Mad Men comes on tonight.  I love this show, if you haven’t figured it out yet!  I also LOVE Jon Hamm.  I love him based on the fact that he’s so freaking handsome, he’s a really good actor, and that he doesn’t like Kim Kardashian and Paris Hilton.  He’s like perfect now.  A couple of weeks ago he said the following about cheap TV entertainment:

"It's a part of our culture that I certainly don't identify with, and I don't really understand the appeal of it other than in a sort of car crash sensibility, and it's not something that I partake in or enjoy, but it is what it is, and here we are."

I love you, Jon Hamm, for respecting smart women, smart culture, and rejecting idiotic entertainment.  He also refuses to take back what he said….yes, sir, you are awesome.  

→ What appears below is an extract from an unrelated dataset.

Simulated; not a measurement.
{"formula": "Al2GeSe", "space_group": "I-42d", "property": "point defect", "of": {"defect": "Ge vacancy"}, "method": {"name": "HSE06 supercell at one k-point, with the atoms held where r²SCAN left them after a search in PBEsol, and corrected for its size", "program": "VASP 6.6.1, with our DFT code for the band gap and the permittivities, and pydefect 0.10.1 for the correction", "known_error": "Seven anion vacancies' levels were 0.5 eV from measured ones on average."}, "notes": ["Charges from +4 to −4 were calculated, in a supercell of 48 atoms whose images lie 10.7 Å apart. There, at one mean-value k-point, away from Γ, VASP relaxed 26 defect structures with PBEsol, and then, with r²SCAN, the best at each charge that the defect held. A relaxation stops, often at its first step in the second functional, once it is predicted to gain under 4 meV more in the first or 8 meV in the second, and that gain is counted. One that runs out of steps may have up to 50 meV left. The size correction (after Kumagai and Oba) uses a static permittivity of 12.1 to 12.4 by axis.", "VASP then ran HSE06 on six of the defect's structures and on the perfect cell, with the atoms held. Those are the states that were stable in r²SCAN or might become so, and the hybrid hasn't tested any other charge. The valence-band top is the perfect cell's highest level, moved by r²SCAN's step from its k-point to the true top, and the gap of 1.8 eV is HSE06's by our DFT code.", "Only the nearest neighbours are listed, so longer bonds may be left out.", "The remaining notes are on the crystal's structure and ground state.", "The gap in r²SCAN is typically 20 to 30% too narrow, by our tests."], "caution": "Some of these results are doubtful; see the notes after them.", "structure": {"cell": {"a": 5.723, "c": 11.576}, "sites": [["Al", "8d", 0.2317, 0.25, 0.125], ["Ge", "4a", 0, 0, 0], ["Se", "4b", 0, 0, 0.5]], "relaxed_in": "r²SCAN", "starting_structure": "a calculated one from the Alexandria database"}, "values": {"host_band_gap_eV": 1.81, "stable_charges": [2, 0, -2], "further_charges_may_be_stable": true, "transition_levels": [{"charges": "+2/0", "above_valence_band_eV": 0.33, "below_conduction_band_eV": 1.48}, {"charges": "0/-2", "above_valence_band_eV": 1.16, "below_conduction_band_eV": 0.65}]}, "ground_state": {"method": "r²SCAN", "program": "our DFT code", "energy_above_hull_meV_per_atom": 13, "magnetic_order": "none"}, "notes_on_the_results": {"notes": ["As the Fermi level rises through the gap, the defect's charge goes from +2 to 0, then −2. (+2/0) lies 0.33 eV above the valence-band top and 1.48 eV below the conduction-band bottom. It takes more than one electron at once (negative U), and there the charge +1 lies 0.15 eV higher. (0/−2) lies 1.16 eV above the valence-band top and 0.65 eV below the conduction-band bottom. It takes more than one electron at once, but there the charge −1 lies 0.08 eV higher, so near that a negative U isn't shown.", "Counting from the valence-band top, the study from r²SCAN's energies, in the same gap, has (+2/0) at 0.34 eV; (0/−2) at 1.11 eV.", "At a charge of +2, its 4 nearest Al (at first 2.43 Å away) move by up to 0.7 Å outwards and 0.3 Å inwards. At a charge of 0, one Al atom nearby moves 1.0 Å, and then has 1 Ge at 2.42 Å, 1 Se at 2.53 Å and 1 Al at 2.75 Å, while one other Al atom moves 0.9 Å. At a charge of −2, one Al atom nearby moves 1.7 Å towards the site, and then has 3 Al at 2.53 to 2.67 Å and 1 Ge at 2.67 Å.", "The study in r²SCAN has these doubts, which the hybrid hasn't tested. With the Fermi level at the valence-band top, Se on Ge's site and a distant vacancy of Se together cost 1.5 eV less, so there this vacancy may turn into such a pair."]}, "run_times": {"this_property": ["Our DFT code, r²SCAN single point (8 atoms, 75 k-points): 6 s on 4 vCPUs (AMD EPYC).", "Our DFT code, HSE06 single point with band energies (8 atoms, 75 k-points, bands at 6 k-points): 67 s on 16 vCPUs (AMD EPYC).", "Our DFT code, r²SCAN single point with band energies (8 atoms, 5×5×5 k-mesh, bands at 4 k-points): 7 s on 4 vCPUs (AMD EPYC).", "Our DFT code, r²SCAN DFPT Γ-point phonons, permittivity and Born charges with their ground state (8 atoms, 75 k-points, further k-points of its own for the field's response): 32 s on 16 vCPUs (AMD EPYC).", "pydefect, finite-size charge corrections, 33 runs: 2 to 4 s each on 4 vCPUs, summing to 84 s.", "Its runs, timed or not, include those on the perfect crystal, and the semilocal search for the defect's structures."]}}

I want to club stupid girls over the head and I can’t stand anyone who is famous purely because they have money and a sex tape—sorry.  I have no respect for it.  It is because of girls like Paris and Kim that little girls grow up to be obnoxious, brainless, idiotic whores who do whatever men tell them to….and then they wonder why no man wants them longer than a week.  “Oh, whaaaaa!  Men are such a-holes!  I hate them!  WAHHHH!  I hate them!  They're so stupid!  (No, you are.)  What’s wrong with me?”  Um, let’s see….you ACT like Kim and Paris— yet you just bounced a check in order to get your nails done and you’re not as hot, nor will you ever be.  Why are you acting like this?  You’re bank statement says “negative $9” and you’re walking around with fake boobs, no brain, and collagen-injected lips that you can’t afford.  I love the male species and they are smarter than stupid girls give them credit for.  Contrary to popular belief, I think that they are not so shallow that they’ll be happy sitting at a table with a pretty girl with nothing interesting to say…..they actually want someone that’s interested in more than just the brand of her purse.  Men (the good ones anyway) want someone who will challenge them and stick with them even if they’re broke as crap.  Are you taking your boobs and money to the grave, girls?  Um no....work on your soul, ladies.  It's not all about looks and money.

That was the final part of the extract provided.